The Mountaineers had 12 stops in the backfield against Tennessee, which opened defensive coordinator Tony Gibson’s eyes.
“In Game 1, I was shocked that we had 12 coming out of that one,” Gibson said. “Then, my expectations were set pretty high for the guys.”
“We have a couple of DBs in the mix as well for getting TFLs. That’s good thing on screen plays and some different things like that. Usually, David Long had to get them all by himself, but everybody is contributing now.”

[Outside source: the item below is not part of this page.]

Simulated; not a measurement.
{"formula": "VF4", "space_group": "C2/c", "property": "effective masses", "method": {"name": "r²SCAN+U+rVV10 without spin–orbit coupling or phonons, as the bare bands' conductivity masses, averaged over each edge's carriers at 300 K", "program": "The DFT code and BoltzTraP2 26.3.1"}, "notes": ["A carrier's mass is the harmonic mean over directions.", "The distance to the next band is the least at one k-point, among the states within 0.1 eV of the edge.", "A density-of-states mass is that of one band with both spins which would hold as many carriers.", "The moments are held in their order, which a real crystal may have lost at 300 K. Another order, even of nearly the same energy, can halve or double a heavy mass.", "Values are capped at 50 mₑ. A heavier mass is only rough, and the interpolation's noise can make it far too light.", "These masses can depend strongly on the U, and with the same U two codes differed by a quarter in one of our tests. Real carriers in such a crystal may hop as small polarons, which are left out.", "Coordinates of k are in the reciprocal axes of the conventional cell.", "The remaining notes are on the crystal's structure and ground state.", "In our tests on five chlorides and bromides, the gap in r²SCAN with a U was up to 1.5 eV too narrow. We have tested no fluoride, whose gap may be several eV too narrow.", "r²SCAN+U+rVV10 can choose the wrong magnetic order, or give one to a crystal that really has none.", "A U can give moments to a compound with one d electron that really has none, as it does the metal SrVO₃, and VO₂, whose ions really pair."], "caution": "Some of these results are doubtful; see the notes after them.", "values": {"electron_mass_mₑ": 14, "electron_masses_by_direction_mₑ": {"along c": 5.1, "along b": "over 50", "along a": "over 50"}, "electron_density_of_states_mass_mₑ": 15, "effective_density_of_conduction_states_at_300_K_per_cm3": 1.4e+21, "conduction_bottom_at": "near k = (0, 0.63, 0)", "distance_to_the_next_conduction_band_of_its_spin_eV": 0.0, "distance_to_the_conduction_bottom_of_the_other_spin_eV": 0.77, "hole_mass_mₑ": 7.9, "hole_masses_by_direction_mₑ": {"at 3° from the normal to the ab plane": 3.0, "at 3° from a": 31, "along b": "over 50"}, "hole_density_of_states_mass_mₑ": 7.4, "effective_density_of_valence_states_at_300_K_per_cm3": 5e+20, "valence_top_at": "zone-boundary point k = (1, 0, 0)", "distance_to_the_next_valence_band_of_its_spin_eV": 0.36, "distance_to_the_valence_top_of_the_other_spin_eV": 2.93}, "structure": {"cell": {"a": 9.19, "b": 5.362, "c": 5.063, "beta": 90.91}, "sites": [["V", "4e", 0, 0.1629, 0.25], ["F", "8f", 0.1005, 0.1246, 0.5818], ["F", "8f", 0.1313, 0.3512, 0.1197]], "relaxed_in": "r²SCAN+U+rVV10 (U = 1 eV on V)", "starting_structure": "a calculated one from the Materials Project"}, "ground_state": {"method": "r²SCAN+U+rVV10", "program": "dft", "energy_above_hull_meV_per_atom": 55, "magnetic_order": "ferromagnetic", "kind_of_order_is_decided_in_this_method": false}, "notes_on_the_results": {"notes": ["Electrons, whose edge lies at a point near k = (0, 0.63, 0): 5.07 mₑ along c, 99 along b and 440 along a, with a harmonic mean of 14.3. Their density-of-states mass, that of one band with both spins which would hold as many carriers as all their valleys do, is 14.9 mₑ. At the edge's own wavevector, the next band of its spin lies 0.10 eV higher. Among the states within 0.1 eV of the edge, that vertical distance falls to zero. The other spin's edge lies about 0.77 eV higher.", "Holes, whose edge lies at the zone-boundary point k = (1, 0, 0): 3.00 mₑ at 3° from the normal to the ab plane, 31.3 at 3° from a and 76 along b, with a harmonic mean of 7.92. Their density-of-states mass, that of one band with both spins which would hold as many carriers as all their valleys do, is 7.35 mₑ. At the edge's own wavevector, the next band of its spin lies 0.48 eV lower. Among the states within 0.1 eV of the edge, that vertical distance falls to about 0.36 eV. The other spin's edge lies about 2.93 eV lower.", "The gap of these bands, 1.28 eV, is well under HSE06's, 3.13, but HSE06 can overstate the gaps of such compounds, so either may be the nearer.", "The remaining notes are on the crystal's structure and ground state.", "The crystal lies 55 meV per atom above another structure of this formula, a measured one (COD 1539645) in space group P2_1/c.", "The magnetic order is undecided, since the lowest states are too close to rank with confidence."], "on_the_method": {"known_error": "We have no test on magnets or on bands as narrow as its electrons' and holes', whose masses depend strongly on the functional and the U, and whose real carriers often hop as small polarons."}}, "run_times": {"this_property": ["r²SCAN+U+rVV10 single point with band energies, 5 runs (10 atoms, 300 k-points, spin-polarised): from 11 s to 31 s (both of those: bands at 320 k-points) on 16 vCPUs, summing to 99 s.", "BoltzTraP2, band interpolation and Boltzmann transport (10 atoms, 5 bands, 372 irreducible k-points): 5 s on 4 vCPUs (AMD EPYC).", "Together these used 27 vCPU-minutes."]}}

— Defensive coordinator Tony Gibson
West Virginia was respectable enough stopping ballcarriers behind the line last year, finishing 44th nationally with an average of 6.58 TFLs per game. But added depth on the defensive line has allowed the Mountaineers to elevate to a new level. This is where transfers Kenny Bigelow and Jabril Robinson are making their presence felt.
“The thing we’ve never gotten a whole lot out of was the tackle for loss on the D-line,” said West Virginia coach Dana Holgorsen. “We’re getting them out of the D-line now, which is why that number’s going up. In the past they just filled gaps. Now we’ve got D-linemen who are penetrating. It’s good to see them doing that to opponents.”
The difference is obvious to linebacker David Long. Last year he led the team with 15.5 tackles for loss in just nine games. Now he’s one of 14 Mountaineers already with a backfield stop.
“We’ve got fresh bodies in there, so it will be more hassle on the offensive line with them rotating in and out up front,” Long said. “It’s a big difference that will help us in the long run. Everyone is on board and playing for each other.”
It helps that Gibson has been able to play eight players along the defensive line.
“When we get three or four plays into the drive, we’re going to try and roll them,” Gibson said. “If the [opponents] sub, we’re going to roll our guys in and try to keep fresh bodies in.”
Gibson knows that will be a challenge as the season progresses, but he hopes the Mountaineers can continue to wreak havoc.
“There’s going to be a time that our guys are going to have to be our guys, and they’re going to have to play through some stuff,” he said. “We’ve had the luxury of having big leads and being able to rotate guys. We’ve been rotating eight guys. That rotation, in a tight game, may go to five or six guys. But right now, it’s working. We’re going to keep riding it.”
It isn’t just penetration from the front seven. Five defensive backs are also credited with tackles for loss.
“We have a couple of DBs in the mix as well for getting TFLs. That’s good thing on screen plays and some different things like that,” Gibson said. “Usually, David Long had to get them all by himself. But everybody is contributing now.”
Robinson, the defensive end who transferred to West Virginia from what is widely considered the nation’s top defensive line at Clemson, says Gibson recognizes how to use his talent.
“Coach Gibby, you’ve got to give it to him,” Robinson said. “He’s a guy that knows what he wants and understands what he has. He lets us use our abilities for us to be able to play faster. In my eyes, we’re a quick defensive line. So why not use it?”